Sholeh Wolpé


Sholeh Wolpé is an award-winning Iranian-American poet, playwright, and literary translator and.
She was born in Iran, and has lived in Trinidad, England and United States.

Biography

Sholeh Wolpé was born in Tehran, Iran, and spent most of her teen years in Trinidad and the UK before settling in the United States. The Poetry Foundation has written that “Wolpé’s concise, unflinching, and often wry free verse explores violence, culture, and gender. So many of Wolpé’s poems deal with the violent situation in the Middle East, yet she is ready to both bravely and playfully refuse to let death be too proud.”
Wolpe's literary translations have garnered several prestigious awards.
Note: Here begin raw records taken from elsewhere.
LDA gives InB₃N₂P₂ in P3m1 (on the lattice of GaB3N2P2) a density of states within about 0.2 eV of the Fermi level of 0.173 states/eV per atom.
PBE gives SnGeS2 in R-3m (on the lattice of SnGeSe2) a mean distance to the nearest neighbour of 2.897 Å and a mean distance from the S site to its 6 nearest neighbours of 2.930 Å.
PBEsol gives NaMnAs in P4/nmm (+2.4% biaxial strain in the (110) plane, other dimensions held) (remark: doubtful: the gap is so narrow that the bands may be inverted) a hole mass (harmonic mean over directions) of 0.377 m_e.
LDA predicts that TiSn₃S₄Te₄ in C2/m (+3.6% shear strain between [100] and [010]) has a density of states within about 0.4 eV of the Fermi level of 0.449 states/eV per atom.
revTPSS predicts that RhAl₃ in Pm3̄m (+1% uniaxial strain along [111]) has a density of states within about 0.2 eV of the Fermi level of 0.309 states/eV per atom, a mean Fermi velocity of 6.138 10⁵ m/s, an energy relative to the unstrained cell of 0.674 meV/atom and a uniaxial stress, positive in tension of 1.542 GPa.
GFN1-xTB (tight binding) gives open-framework Si (Si24) (+3% biaxial strain in the (100) plane) a hole mass (harmonic mean over directions) of 0.460 m_e, an energy relative to the unstrained cell of 19.02 meV/atom and a mean in-plane stress, positive in tension of 3.988 GPa. As measured, unstrained Si (phase not stated) has a hole mass of 0.16 m_e (lowest hole mass).
PET-OMat-S (machine-learned potential) predicts that LaF₃ in Pnma (-0.5% uniaxial strain along [100]) has a lowest optical phonon at the zone centre (negative if imaginary) of 76.86 cm⁻¹.
PBE+SOC gives WNb₃Se₇Te in P3m1 (remark: doubtful) a density of states within about 0.4 eV of the Fermi level of 0.588 states/eV per atom.
PBE+D3(BJ) gives ordered ZnCl₁.₅Br₀.₅ in P3m1 a density of 3.961 g/cm³, a mean distance to the nearest neighbour of 2.501 Å, a lattice constant a of 3.606 Å, a lattice constant c of 11.80 Å and a mean distance from the Zn site to its 6 nearest neighbours of 2.510 Å.
MS2 gives TiSiO₄ in Cmmm an electron effective mass of 0.86 m_e.
HSE06@PBE gives Mg2SnSiN4 in C2 (at 8 GPa) a calculated band gap of 3.7 eV.
TPSS predicts that ordered W₀.₇₅Mo₀.₂₅ in P2/m (+1.5% uniaxial strain along [100], other dimensions held) has a density of states within about 0.2 eV of the Fermi level of 0.481 states/eV per atom.
vdW-DF-C09 gives NbRu in P4/mmm a mean Fermi velocity of 4.681 10⁵ m/s.
MACE-MPA-0 (machine-learned potential) gives BaTaNb₂O₆ in Amm2 (remark: without LO-TO splitting) a highest zone-center phonon of 594 cm-1.
vdW-DF-cx gives Sr₂ScBiO₆ in C2/c an electron effective mass of 0.53 m_e.
PBEsol predicts that ScInTe₂H₂ in Pmm2 has a calculated band gap of 0.0 eV.
r²SCAN+SOC predicts that Al2SbBi in R3m has a calculated smallest direct gap of 0.423 eV.
PBEsol predicts that KLaHf₂O₆ in Amm2 has a volume of 14 Å³/atom.
PET-MAD-S 1.6 (machine-learned potential) predicts that Ni2GeSi in Pmn21 (-0.75% uniaxial strain along [001]) has a volume of 13 Å³/atom.
LDA predicts that ordered Si₀.₅Ge₀.₂₅Sn₀.₂₅ in P6̄m2 (-1.2% biaxial strain in the (0001) plane) has a volume of 23 Å³/atom.
r2SCAN predicts that Ga₃AsSb₂ in Imm2 has a calculated band gap of 0.3 eV.
PBE gives HfVZr₂S₈ in C2/m a density of states within about 0.4 eV of the Fermi level of 0.307 states/eV per atom, a spin polarisation near the Fermi level of 77.94 % and a largest spin moment on one atom of 1.006 μB.
PBEsol predicts that B2 TlCl (remark: doubtful) has a static dielectric constant of 55. Experiment gives it a static permittivity of 31.9 (table mostly at 300 K).
PBEsol gives IrNiCu₂ in P4mm a resistivity times mean free path, ρλ (in the basal plane) of 6.087 10⁻¹⁶ Ω m² and a resistivity times mean free path, ρλ (along c) of 14.13 10⁻¹⁶ Ω m².
SevenNet-l3i5+D3(BJ) (machine-learned potential) predicts that LiNbO3-type LiTaO₃ has a volume of 11 Å³/atom. Measurements on it find a volume of 10.56 Å³/atom (diffraction).
r2SCAN gives Y₃InN₄ in C2/c a formation energy of -1.5 eV/atom.
PET-OMat-S (machine-learned potential) predicts that RuNbO4 in Cmmm has a shear modulus (Hill average) of 78.16 GPa, a Young's modulus (Hill average) of 209.2 GPa, a Poisson's ratio (Hill average) of 0.338, a longitudinal speed of sound in a polycrystal of 7.189 km/s, a transverse speed of sound in a polycrystal of 3.556 km/s and an elastic Debye temperature of 525.7 K.
PBE gives MgZnCr₂O₈ in P2 an electron effective mass of 1.15 m_e.
GW (G0W0 from PBE) gives BiOF in R-3m (-3.6% biaxial strain in the (0001) plane, other dimensions held) a calculated smallest direct gap of 4.243 eV. Experimentally, unstrained BiOF (P4/nmm) has a band gap of 3.64 eV (optical gap).
PW91 predicts that Li2NiIn in F-43m has an elastic constant C44 of 46.98 GPa, a Poisson's ratio (Hill average) of 0.311, a longitudinal speed of sound in a polycrystal of 4.326 km/s, a transverse speed of sound in a polycrystal of 2.265 km/s and an elastic Debye temperature of 305.8 K.
PBEsol predicts that rock-salt NbC in Fm3̄m has a density of states within about 0.2 eV of the Fermi level of 0.363 states/eV per atom, a mean Fermi velocity of 8.169 10⁵ m/s, a shear modulus (Hill average) of 215.6 GPa, a Young's modulus (Hill average) of 528.1 GPa, an elastic constant C11 of 712.5 GPa and an elastic constant C12 of 123.4 GPa. Experiment gives it a shear modulus of 188 GPa (B1, 300 K), a Young's modulus of 580 GPa, a C11 of 620 GPa (rock salt, single crystal) and a C12 of 200 GPa (rock salt, single crystal).
GFN1-xTB (tight binding) gives fluorite-type CoSi2 in Fm-3m (+1.5% uniaxial strain along [110]) a lowest optical phonon at the zone centre (negative if imaginary) of 293.0 cm⁻¹.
[ensemble Monte Carlo (on r2SCAN's valleys corrected by HSE06)] tetragonal AgCa2GaTe4 (space group I-42m) (remark: with the atoms held under strain): mean electron velocity over the first 50 nm of travel (E = 20 kV/cm) = 0.54 10⁷ cm/s, electron drift velocity at 20 kV/cm = 0.607 10⁷ cm/s
[a learned potential, harmonic, on a structure that the potential relaxed and DFT didn't] orthorhombic GeY2 (space group Cmcm): frequency of the softest zone-centre optic mode with a machine-learning interatomic potential (negative when imaginary) = 73 cm⁻¹, ML-potential frequency of the top Gamma-point phonon excluding the LO shift = 227 cm⁻¹, lowest vibrational wavenumber among modes that double the unit cell (machine-learned force field, negative when imaginary) = 25 cm⁻¹, imaginary soft-mode frequency from an ML potential (most negative value, 0 if none) = 0 cm⁻¹, maximum phonon frequency (machine-learning potential) = 232 cm⁻¹, average phonon frequency from a machine-learning interatomic potential = 133 cm⁻¹
[r2SCAN meta-GGA] tetragonal Au3Pd (space group I4/mmm): volume per atom = 16.8 Å3/atom
[r2SCAN meta-GGA] monoclinic CoFe3Ga (space group Cm): formation energy from the elements = -0.12 eV atom⁻¹
[r2SCAN, with independent particles] tetragonal Ag2In (space group P4_2/mnm): imaginary refractive index k of the film at 365 nm = 2.96, n_film(365 nm) = 0.78
[HSE06+D3] orthorhombic ordered Sb2Te1.5S1.5 (space group Pmc2_1): volume per atom = 26.4 Å3/atom
[r2SCAN meta-GGA] (111)-oriented monoclinic perovskite bismuth scandate surface: surface formation energy = 0.76 J/m^2
[r2SCAN meta-GGA] (110)-oriented tetragonal Ba4SbSn surface (space group I4mm): surface formation energy = 0.29 J/m^2
[r2SCAN meta-GGA] orthorhombic Ac3S4 (space group Cmmm): modulus of rigidity = 26 GPa, Young's modulus of elasticity = 66 GPa
[r2SCAN meta-GGA] zircon-type ScVO4 (space group I41/amd), (100) surface: surface formation energy = 0.60 J/m^2
[r2SCAN meta-GGA] tetragonal magnesium antimonate (space group P4_2/mnm), gap: HSE06, wavelength: 589, thickness: 500: calculated Kane energy at the minimum direct band gap = 0.00 eV
[r2SCAN meta-GGA] AgInSeS (space group I212121): r2SCAN electron-phonon coupling constant λ at a doping of 0.1 holes per atom = 0.52, ω_log (r2SCAN, 0.1 holes/atom) = 7.3 meV, anisotropic Tc at a doping of 0.1 holes per atom (r2SCAN) = 1.1 K, superconducting Tc at 0.1 holes/atom (r2SCAN) = 1.0 K
[r2SCAN+rVV10] tetragonal ordered Hg0.2Cd0.8O (space group I4/m): T_vis (daylight, 10 nm thick film) = 67 %, negative of the ratio of the real to the imaginary part of the permittivity at 633 nm = 0.00, spectral reflectance at 633 nm = 24 %, polarised reflectance contrast ΔR at 633 nm = 1 points
[PBEsol, with HSE06's band energies] trigonal AgLuTe2 (space group P3m1), carriers: holes: acoustic-phonon contribution to the hole resistivity, to the nearest 5% = 0.00 %, valence-band DOS mass m*_DOS based on HSE06 band energies = 0.30 m_0
[HSE06 hybrid DFT] tetragonal Ag2BeS4Si (space group I-4): HSE06 Fermi surface complexity factor for electrons = 1, smallest principal electron effective mass (HSE06) = 0.29 m_0, largest principal electron effective mass (HSE06) = 0.30 m_0, minimum vertical separation between the two lowest conduction bands near the CBM (HSE06) = 0.04 eV, assured electron complexity factor (HSE06) = 1, assured electron density-of-states effective mass (HSE06) = 0.29 m_0
[r2SCAN meta-GGA] orthorhombic AlSSm2 (space group Cmcm): modulus of rigidity = 28 GPa, Young's modulus of elasticity = 74 GPa
[HSE06 hybrid DFT] gallium nitride, temperature: 300: lattice thermal conductivity along the most conductive direction at room temperature from the Boltzmann transport equation with HSE06 = 237.38 W/(m·K), average isotopically pure lattice thermal conductivity at room temperature (BTE, HSE06) = 320.43 W/(m·K), proportion of heat-carrying phonon scattering due to 4-phonon interactions at room temperature (Peierls-Boltzmann equation, HSE06 hybrid functional) = 5.5 %, cutoff MFP giving half of the total lattice thermal conductivity at room temperature by the BTE with the HSE06 hybrid functional = 354.1 nm, lattice thermal conductivity κa at room temperature (Boltzmann transport, HSE06 hybrid functional) = 237.38 W/(m·K), b-axis lattice thermal conductivity at room temperature (HSE06, phonon BTE) = 237.38 W/(m·K) [measured: thermal conductivity = 2 W/(cm K) (single crystal, 1e+18 carriers per cm³, in the basal plane, 298 K, n-type, laser flash)]
[derived from AMSET without the carriers' screening of phonons (r2SCAN's bands fitted to HSE06's, with spin-orbit coupling), and from the phonons' Boltzmann equation (r2SCAN+rVV10)] orthorhombic CdMg2Se2Te (space group Cmc2_1): peak p-type ZT at 900 K with the lattice thermal conductivity scaled from 300 K = 0.241
[r2SCAN meta-GGA] (011)-oriented orthorhombic Ag6Ca3In5 surface (space group Immm): surface formation energy = 0.71 J/m^2
[r2SCAN meta-GGA] hexagonal CuLaMg (space group P-62m): room-temperature resistivity = 87.0 μΩ·cm
[r2SCAN+rVV10] Ge2TeS (space group Pm), (012) surface: surface formation energy = 0.40 J/m^2
[r2SCAN meta-GGA] TiRu3C (space group Pm-3m): total magnetic moment per atom = 0.00 Bohr magnetons per atom
[a Pourbaix diagram (r2SCAN, with tabulated energies of ions and oxides)] monoclinic Sc2Si4Ti3 (space group P2_1/c), pH: 7: energy above the Pourbaix hull at pH = 7 and E = 1.23 V = 8.33 eV atom⁻¹, proportion of atoms other than O and H forming aqueous or gaseous species at 1.23 V and pH 7 = 39 %, volume of O-bearing solid corrosion products normalized to the volume of material consumed (pH 7, 1.23 V) = 1.2
[HSE06 hybrid DFT] monoclinic BiIO3Te (space group P2_1/c): calculated VBM–CBM gap = 3.30 eV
First-principles data

According to DFT-PBEsol, a substitutional zirconium impurity at the niobium site in TiNbCo4Al2 (P-4m2) (substitution level 1/4) has a substitution energy of -0.4 eV.
At the DFT-r2SCAN level, the (0 1 0) BaAuSbTe3 surface (P21/m) (film 4.4 angstroms in thickness) shows an electron affinity of 3.7 eV.
At the SCAN level, a substitutional lithium impurity at the magnesium site (next to 12 Mg) in Mg14CuBi (P-6m2) (substitution level 1/28) (remark: doubtful: it includes the strain energy of another functional's geometry) shows a substitution energy of -0.2 eV.
According to DFT-HSE06, ScGa3Al3N7 (Cm) has a calculated band gap of 4.0 eV.
According to HISS, O substituting for N (site 2 of 4) in Ti4Hf3C3N4 (I4mm) (12.5% O) has a density of states within about 0.4 eV of the Fermi level of 0.233 states/eV per atom.
According to DFT-r2SCAN, Ru substituting for Ir (site 2 of 3) in La2Ir5B4 (Fmmm) (1 in 15) has a density of states within about 0.4 eV of the Fermi level of 0.223 states/eV per atom.
According to DFT-PBEsol, a substitutional phosphorus impurity at the antimony site in a sheet of GeSbTe3 (substitution level 1/8) has a substitution energy of 0.6 eV.
At the v2-sregTM level, Fe substituting for Cu in CuCr2Te4 (I41/amd) (1 in 4) (remark: doubtful) shows a density of states within about 0.4 eV of the Fermi level of 0.400 states/eV per atom, a spin polarisation near the Fermi level of -8.49 % and a net spin moment of the cell of 26.62 μB.
At the TASK level, the (0 0 1) RaPo surface (Fm-3m) (film 14.6 angstroms in thickness) shows a calculated smallest direct gap of 3.208 eV.
According to DFT-PBEsol, AcBr2I (Cmcm) has a volume of 33 Å³/atom.
According to r2SCAN50, a neutral S vacancy in Mg2STe (R3m) (64-atom cell) has a calculated widest gap near the Fermi level of 4.019 eV and a calculated gap between filled and empty levels of 4.019 eV.
At the DFT-PBEsol level, a neutral hydrogen interstitial in CdCrF6 (R-3) (32-atom supercell, referenced to the pure elements) shows a defect formation energy of -1.2 eV.
At the r2SCAN+rVV10 level, Al substituting for Ni (8-fold site) in Hf2IrNi3Si4 (P-4m2) (1 in 12) shows a substitution energy of 0.8 eV.
According to DFT-r2SCAN, BaYCuTe3 (Cmcm) has a lattice constant a of 4.437 Å, a lattice constant b of 14.93 Å and a lattice constant c of 11.43 Å. In experiments on BaYCuTe3 (Cmcm), a = 4.401, b = 14.706, c = 11.287 Å (diffraction, on the paper's own axes).
According to DFT-r2SCAN, a substitutional copper impurity at the cadmium site in Ag2CdSiSe2Te2 (C2) (substitution level 1/4) has a calculated widest gap near the Fermi level of 0.772 eV and a calculated gap between filled and empty levels of 0.000 eV.
At the DFT (LDA) level, the (11-20) InAl3As3Sb surface (P3m1) (film 10.4 angstroms in thickness) shows an ionization energy of 5.1 eV.
At the DFT-r2SCAN level, Sr5Ca (P-62m) shows a bulk modulus of 13 GPa.
According to DFT-r2SCAN, a substitutional copper impurity at the iron site in cubic BaFeO3 (substitution level 1/7) (remark: doubtful: the cells may differ in a second way, such as a distortion that only some of them made, so their differences needn't come from the stated change) has a lattice constant a of 3.960 Å.
According to PET-OMAD-S (machine-learned potential), SrHg2InSb (C2/m) has a shear modulus (Hill average) of 16.17 GPa, a Young's modulus (Hill average) of 43.05 GPa, a highest zone-centre vibration of the computed cell of 146.2 cm⁻¹, a Poisson's ratio (Hill average) of 0.331, a longitudinal speed of sound in a polycrystal of 2.691 km/s and a transverse speed of sound in a polycrystal of 1.351 km/s.
At the DFT-r2SCAN level, K2Rb2CdP2 (R3m) shows a mean electron mass of 0.29 m_e.
At the mBEEF level, a 2D sheet of Pd3V2S8 (P-3m1) (3-layer slab) shows an ionization energy of 7.2 eV.
At the mBEEF level, triclinic CaGe2O5 shows a calculated widest gap near the Fermi level of 3.396 eV and a calculated gap between filled and empty levels of 3.396 eV.
At the rVV10 level, a neutral vacant fluorine site (site 1 of 4) in Ge2OF4 (Cc) (calculated in a cell of 28 atoms) (remark: doubtful: the result may have an error that comes from the set-up or the analysis) shows a largest spin moment on one atom of 0.175 μB.
At the HSEsol level, Ge2Bi2Se5 (Cm) shows a calculated smallest direct gap of 0.716 eV.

She lives in Los Angeles.

Literary career

A recipient of 2014 PEN/Heim Translation Fund grant, 2014 Hedgebrook Residency, the 2013 Midwest Book Award, and 2010 Lois Roth Persian Translation prize, Wolpé literary work includes five collections of poetry, four books of translations, three anthologies and several plays.
Her play The Conference of the Birds is an adaptation of 12th Century Sufi mystic Attar's epic poem. Her play SHAME was a 2016 Eugene O'Neill Theater Center's National Playwright conference semifinalist, and she was one of ten Centenary Stage Women Playwrights Series finalists in 2016.
Wolpé’s first collection, The Scar Saloon, was lauded by Billy Collins as “poems that cast a light on some of what we all hold in common.” Poet and novelist Chris Abani called the poems "political, satirical, and unflinching in the face of war, tyranny and loss... they transmute experience into the magic of the imagined."
The poems in Wolpé’s second collection, Rooftops of Tehran, were called by poet Nathalie Handal “as vibrant as they are brave,” and Richard Katrovas wrote that its publication was a “truly rare event: an important book of poetry.”
Wolpé’s translations of the Iranian poet Forugh Farrokhzad’s selected work, Sin, was awarded the Lois Roth Persian Translation Award in 2010. The judges wrote that they “found themselves experiencing Forugh’s Persian poems with new eyes.” Alicia Ostriker praised the translations as “hypnotic in their beauty and force.” Willis Barnstone found them “extravagantly majestic,” and of such order that “they resurrect Forugh.”
Sholeh Wolpé and Mohsen Emadi’s translations of Walt Whitman’s "Song of Myself" were commissioned by the University of Iowa’s International Program. They are currently on University of Iowa’s Whitman website and will be available in print in Iran.
Robert Olen Butler lauded Wolpé's anthology, Breaking the Jaws of Silence as “a deeply humane and aesthetically exhilarating collection.” Wolpé's 2012 anthology,The Forbidden: Poems from Iran and Its Exiles, a recipient of the 2013 Midwest Book Award, includes many of Wolpé’s own translations, and was called by American poet Sam Hamil a “most welcome gift” that “embraces and illuminates our deepest human bonds and hopes.”
Wolpé’s Iran Edition of the Atlanta Review became that journal’s best-selling issue. Wolpé is also a regional editor of Tablet and Pen: Literary Landscapes from The Modern Middle East, and a contributing editor of the Los Angeles Review of Books.
Wolpé’s modern translation of The Conference of the Birds by the 12th Century Iranian Sufi mystic poet "Attar", was lauded by PEN lauded as an “artful and exquisite modern translation.” About the book, W.W. Norton & Co writes: "Wolpé re-creates the intense beauty of the original Persian in contemporary English verse and poetic prose, fully capturing for the first time the beauty and timeless wisdom of Attar’s masterpiece for modern readers."
Wolpe's poems and translations have been set to music by American composer Shawn Crouch, Iranian composers Niloufar Nourbakhsh, and Sahba Aminikia and Australian composer Brook Rees and Iranian vocalist and musicians Mamak Khadem, , and Sussan Deyhim.. She has written lyrics for American jazz band San Gabriel 7.